Because there I was, coming out of the closet yet again as bi-sexual, terrified of the consequences of being out–I’d seen my mother’s closeted relationship destroyed by homophobia and had been gay bashed and sexually harassed. So I was self-hating and ashamed…and just ignorant, the way only someone who had never fully entered the gay community could be ignorant.
And there you were, so butch that standing next to you outed me. There you were, taking my hand gently in yours as we walked down the street in the 1980’s, so not afraid, so proud to love me. It cracked me wide open, and if that wasn’t enough, when I said, “I’m too scared to hold your hand right now.” You said, “Okay, just let me know when you’re ready.”
When I said, “I don’t know if I’m bi or lesbian,” you said, “Well, we know you’re not straight, and that’s good enough for me.”
The tide of gentleness coming in to hold my fear without judgment, without any demand or push that I be better, without complaint for how it must have made things harder for you…the funny thing is, it made me better. In the truest way. I am the queer daughter of a lesbian mother who hid what made her happy. I have a stepmother that not one of my siblings would admit parented us. You reached into that hurt place and told me I could be exactly who I was…and that let me look at you and see pride and what pride had to offer.

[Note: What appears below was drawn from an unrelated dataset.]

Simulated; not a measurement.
{"formula": "NaMnS2", "space_group": "Pmn2_1", "property": "refractive index and optical absorption", "method": {"name": "r²SCAN by independent particles, moved to HSE06's gap, without excitons, local fields, phonons or spin–orbit coupling", "program": "dft", "known_error": "We have no test on magnets, and in our tests on 54 other crystals with direct gaps over 1.2 eV, it missed the refractive index measured below the gap by 3% on average."}, "notes": ["HSE06 can hold up moments and open a false gap in a compound that is really a metal, as many with one d electron or a mixed valence are.", "The onsets share the error of HSE06's gap. In our tests on 44 magnetic insulators of 3d metals, HSE06 missed the measured gap, mostly an edge of absorption, by 0.7 eV on average, and was usually too wide.", "The remaining notes are on the crystal's structure and ground state.", "r²SCAN can choose the wrong magnetic order, or give one to a crystal that really has none."], "caution": "Some of these results are doubtful; see the notes after them.", "structure": {"cell": {"a": 3.44, "b": 7.659, "c": 5.774}, "sites": [["Na", "2a", 0, 0.1265, 0], ["Mn", "2a", 0, 0.6213, 0.0092], ["S", "2a", 0, 0.1698, 0.4937], ["S", "2a", 0, 0.5841, 0.4512]], "relaxed_in": "r²SCAN", "starting_structure": "a guess, made by putting other elements into another crystal's structure, and relaxing or resizing it with learned potentials"}, "values": {"refractive_index_at_long_wavelengths": 2.65, "electronic_permittivity": 7.02, "refractive_index_at_589_nm": 3.08, "refractive_index_at_589_nm_by_polarisation": {"along a": 3.69, "along b": 2.93, "along c": 2.51}, "birefringence_at_long_wavelengths": 0.599, "birefringence_at_589_nm": 1.174, "abbe_number": null, "onset_of_direct_absorption_at_1_per_μm_eV": 1.57, "onset_above_band_gap_eV": 0.33, "onset_of_direct_absorption_at_10_per_μm_eV": 2.38, "direct_absorption_at_589_nm_per_μm": 4.4, "efficiency_of_an_ideal_solar_cell_0.5_μm_thick_by_direct_absorption_percent": 23.6}, "ground_state": {"method": "r²SCAN", "program": "dft", "energy_above_hull_meV_per_atom": 0, "magnetic_order": "antiferromagnetic"}, "notes_on_the_results": {"notes": ["Every transition is moved up by 0.65 eV, which makes the least direct gap 1.29 eV, as in HSE06. The band gap in HSE06 is 1.24 eV, and without phonons nothing is absorbed between the two.", "The transition across r²SCAN's least direct gap is forbidden or nearly so: its Kane energy 2|p|²/m is under 0.01 eV. The first transition at that point whose mean Kane energy is 1 eV or more lies 2.41 eV higher.", "Some polarisation reaches 1 per μm at 1.48 eV, and at 1.64 eV all of them do, a spread of 0.16 eV. By axis, it is first reached at 1.51 eV along a, 1.64 eV along b and 1.54 eV along c.", "Up to 8 eV, the mean ε₂, smoothed by 0.1 eV, has peaks of 7.6 at 3.6 eV and 7.0 at 4.2 eV.", "Light of 589 nm lies above the direct gap, so the index there is the real part of a complex one, which we haven't tested and which can change fast with the wavelength. The mean index rises by 0.3446 from 656 to 486 nm, for an Abbe number of 6.0, which doesn't count, since the crystal absorbs at or near those wavelengths.", "Sunlight (AM1.5G) offers 38.0 mA/cm² above the band gap of 1.24 eV, of which a film 500 nm thick on a mirror, with no reflection at its front, absorbs 27.4 by direct transitions. With only the radiative loss of a perfect absorber with that gap, a film's efficiency would be 23.6%. That is as uncertain as the absorption near the edge.", "The shift exceeds the gap that it corrects, so the strength of the absorption near the edge is uncertain. Where that absorption is strong, the index is uncertain too, even at long wavelengths. In a magnet one shift for all transitions is crude, and those within an ion's own shell, which colour many such crystals, are missing. Its magnetic order, with its orbitals, has less symmetry than the given structure, and so adds to any difference between polarisations. Domains, or warmth, would average that part out.", "The order of its spins splits polarisations that the given structure makes alike, so the spread of the onsets is unsure, and the birefringence may owe something to that order.", "The remaining notes are on the crystal's structure and ground state.", "Without a U, the gap in r²SCAN of a compound with moments on an open d shell can be several times too narrow."]}, "run_times": {"this_property": ["HSE06 single point with band energies (16 atoms, 3×3×3 k-mesh, bands at 6 k-points, spin-polarised): 47 s on 16 vCPUs (Intel Xeon).", "r²SCAN single point with independent-particle optics (16 atoms, 144 k-points, 72-point k-mesh for the optics, 152 bands, k·p interpolation between the k-points, spin-polarised): 2.0 min on 16 vCPUs (Intel Xeon).", "r²SCAN single point with independent-particle optics (16 atoms, 144 k-points, 1 k-point for the optics, 43 empty bands, spin-polarised): 46 s on 16 vCPUs (Intel Xeon).", "Together these used 57 vCPU-minutes."]}}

I came out to my classes, I came out at church, I spoke publicly, and that was the gift you gave me. To stand up and claim myself and my part in our struggle.
When we got married, you came over to hold me the night before, remember? When we got married, you talked about the challenge of our then ten year relationship in front of all our friends, and how in spite of everything, we have always been able to laugh.
There is no unequal in loving you. There is only how grateful I am for the way you give me back to myself…and the irritation at the very same thing (yes, I’m not going to stay all sweet much longer as you well know).
Today we are equal under the law. You always seemed to know that we deserved it. And so I unlearned my mother’s tragedy, and learned my own freedom.
If I could marry you again today, I would. And tomorrow, and the next day, and then next.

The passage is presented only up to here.